Part of that was an obvious “cut off my nose to spite my face,” thought. Obviously, when I don’t get the communication I need, I feel rejected, and my initial response is always to reject back. But if I don’t share who I am, what I feel, everything that is me with him, I know something would wither up and die inside of me. My emotional landscape would become small and shriveled and desolate. But another part of me wondered if he wouldn’t be just as happy–or happier–that way. I know I am a lot to deal with. There’s a whole lotta me, yanno? And maybe he just gets…tired…of being forced to feel, of having to deal with my feelings, desires, needs.
With me.
Also, maybe it would give him a chance to miss me, you know? Maybe I’m…too easy. I give too much and too willingly. Maybe I needed to play “hard to get.”
The thing is, I’m not “hard to get.” And I don’t want to be. Why would I want to be? I want to get gotten. (Or something like that.) And in all possible ways. I want my lovers to know me, to understand me, to want to “get” me. And–I think W does too. I think, as difficult as it is at times for him, he appreciates this about me. He wants me to share. Maybe even…needs me to. Maybe…this is the way his own boundaries are pushed. His own emotional landscape expanded.
And yet…there is a limit to that. To his willingness to be “expanded,” or his desire to, obviously. And I appreciate him being clear about that. Setting that boundary. In her post, Mollena talks about this being a part of her submission to him: being willing to wait until he is ready to discuss whatever-it-is that she wants to discuss. And perhaps that is part of submission; perhaps it is incumbent upon the submissive to follow his lead in this as well.

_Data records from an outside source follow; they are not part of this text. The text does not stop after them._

Computed values

crystal & symmetry & method & electron density-of-states effective mass [m_e] & electron effective mass in the lightest direction [m_e] & electron effective mass in the heaviest direction [m_e] & interband spacing to the next-higher band at the electron band edge [eV] & hole DOS mass [m_e] & effective hole mass m$_{h}$* along the direction of smallest mass [m_e] \\
\hline
trigonal InSeI & P3m1, #156 & r²SCAN & 0.18 & 0.18 & 0.21 & 4.12 & 3.61 & 1.29 \\
monoclinic Cd$_{2}$LaSbO$_{6}$ & Pc, #7 & r²SCAN & 0.30 & 0.30 & 0.32 & 2.88 & 7.88 & 2.90 \\
tetragonal Bi$_{3}$O$_{2}$SBr$_{3}$ & P4mm, #99 & r2SCAN+rVV10 & 0.44 & 0.26 & 1.73 & 0.68 & 0.94 & 0.14 \\
orthorhombic RhBiS & Pca2$_{1}$, #29 & r2SCAN+D4 & 1.288 & 0.405 & 0.653 & 0.11 & 1.402 & 0.34 \\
Formula, Symmetry, Case, Method, Remark, Result
zinc-blende GeSi, F-43m, "Mn on Ge's site, ordered model, neutral, 3 unpaired electrons, 1e20 defects/cm³", r2SCAN + T-matrix and Boltzmann transport, "this method missed its lab check; leaves out scattering by the defect's spin or reorientation; rough, as its electronic state depends on the k-points; the real, disordered material conducts heat much less well", phonon thermal conductivity at 300 K with the defect's mass mismatch but unchanged force constants 117 W/(m·K); lattice thermal conductivity at 300 K with defect scattering from force-constant changes only 27.6 W/(m·K)
zincblende GaAs, -, "Sb(As), uncharged", PBEsol (partly with r2SCAN force constants) + T-matrix and Boltzmann transport, the same calculation in r2SCAN missed its lab check, "lattice thermal conductivity (LTC) with 1 × 10^17 defects/cm^3 at T = 300 K 35.9 W/(m·K); lattice thermal conductivity κL (300 K, 1e18 defects/cm³) 35.8 W/(m·K); lattice thermal conductivity (LTC) with 1 × 10^19 defects/cm^3 at T = 300 K 34.8 W/(m·K); κph (T = 300 K, N_def = 1 × 10²⁰ cm⁻³) 29.1 W/(m·K); κ_lat(300 K) at a defect concentration of 1×10²¹ cm⁻³ 17.2 W/(m·K)"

Compound, Symmetry, System, Method, Remark, Result
YPtGa (101) surface, #62, terminated by YPt over Y, r2SCAN meta-GGA, -, isotropic surface stress f (tensile positive) 0.9 N/m
InGeTe₃, #162, substitutional arsenic impurity at the tellurium site, HSE06 hybrid DFT, further charges may be stable, (+2/-1) charge transition level above the VBM 0.25 eV; (+2/-1) charge transition level below the CBM 0.80 eV
Co₂(OH)₃Cl (110) surface, #12, terminated by half a layer of Co over H, r2SCAN+U, -, specific surface energy 0.8 J m-2
Si2ON2, Cmc21, "P on Si's site, in the growth that favours it most", r2SCAN with HSE06 band edges, -, defect formation energy E^f for a mid-gap Fermi level 1.27 eV
Ge4Te3Se, R3m, "Ge vacancy, site 9b at 0.16 0.84 0.33", HSE06 hybrid DFT, -, (0/-1) charge transition level above the VBM 0.00 eV; (0/-1) charge transition level below the CBM 0.48 eV; (-1/-2) charge transition level above the VBM 0.00 eV; (-1/-2) charge transition level below the CBM 0.48 eV
Sc2O3, Ia-3, "Ni migration by the interstitial mechanism, bixbyite, charge +2, unpaired electrons: 2", HSE06 hybrid DFT, -, 3D migration energy barrier E_m 1.87 eV
anatase TiO₂, #141, pair made of a substitutional yttrium impurity at the titanium site and a substitutional yttrium impurity at the titanium site, r2SCAN meta-GGA, -, (0/-1) charge transition level above the VBM 0.19 eV; (-1/-2) charge transition level above the VBM 0.41 eV
Ag₂SnTe₂Se, #36, "substitutional nitrogen impurity at the tellurium site, growth conditions most conducive to defect formation", r2SCAN+rVV10 with HSE06 band edges, -, defect formation energy at the valence band maximum (q = 0) 3.81 eV; defect formation energy at the valence band maximum (q = -1) 3.90 eV
Ba₂Nb₂O₇ (010) surface, #36, "terminated by O over BaO, from the bulk band edges", HSE06 hybrid DFT, -, conduction band minimum below the vacuum level 3.4 eV
La₂AuGaAl₆ (001) surface, #99, "terminated by Ga over 2 Al and, on the other side, terminated by La over Al", r2SCAN meta-GGA, -, mean surface excess energy per unit area 1.25 J m-2; mean direction-averaged surface stress (tensile positive) 0.4 N/m
AgP₁₅, #2, "substitutional sulfur impurity at the phosphorus site, 2i site, fractional coordinates 0.37, 0.55, 0.63, growth regime where this defect forms most readily", r2SCAN+rVV10 with HSE06 band edges, further charges may be stable, defect formation energy at the valence band maximum (q = +1) -0.48 eV; defect formation energy at the valence band maximum (q = 0) 0.70 eV; defect formation energy at the valence band maximum (q = -1) 1.89 eV
K₃CaHP₂O₈ (111̄) surface, #12, "terminated by half a layer of K over O, from the bulk band edges", r2SCAN meta-GGA, -, VBM depth below vacuum 5.0 eV
MoFe2P12, Pbcn, "Se on P's site, site 8d at 0.09 0.44 0.36, in the growth that favours it most", r2SCAN with HSE06 band edges, further charges may be stable, defect formation energy E^f for a mid-gap Fermi level 0.70 eV
alpha-quartz SiO₂, -, pair made of a substitutional carbon impurity at the oxygen site and a substitutional arsenic impurity at the silicon site, PBE0, As_Si–C_O can rearrange into a lower defect, (0/-1) charge transition level above the VBM 5.66 eV
ZrNiBi, #216, dilute Cu impurity, r2SCAN meta-GGA, it replaces Bi, ΔH_sol at saturation -1.30 eV; volume change ΔV -11.9 Å³ per solute atom
K₄NdDy₃Te₈, #166, "neutral neodymium vacancy, μ_Nd at the Nd-rich limit", r2SCAN+rVV10, -, formation enthalpy 7.5 eV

DFT results

Within GGA-PBEsol, rhombohedral silver iron germanide Ag2Fe3Ge (R-3m, #166) (remark: not the ground state) is found to have an E_form of 0.18 eV/atom.
rhombohedral Ti-W compound Ti2W3 (R-3m, #166) was studied in PET-OMAD-S (machine-learned potential), where its E_form equals -0.07 eV/atom.
tetragonal Ti-Au-Al-Tl compound Ti2Au2AlTl (P-4m2, #115) was studied in r²SCAN, where its E_form equals -0.32 eV/atom.
Within r2SCAN-L, Ti7Ru (I4/mmm) is found to have an E_form of -0.11 eV/atom.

Perhaps, if we had a D/s relationship in which that was delineated as part of our interactions, I could live with it better. There would at least be some feeling of accomplishment, of purpose, in that, too, just as there is in submitting to the physical acts of domination. I don’t know.
We are getting better at this. He’s getting better at setting the boundaries, I am getting better at adhering to them. But am I happier this way? I don’t know that, either. All I know is this is what we have to live with. And that, hopefully, we’ll both continue to try to find ways to make it work. For both of us.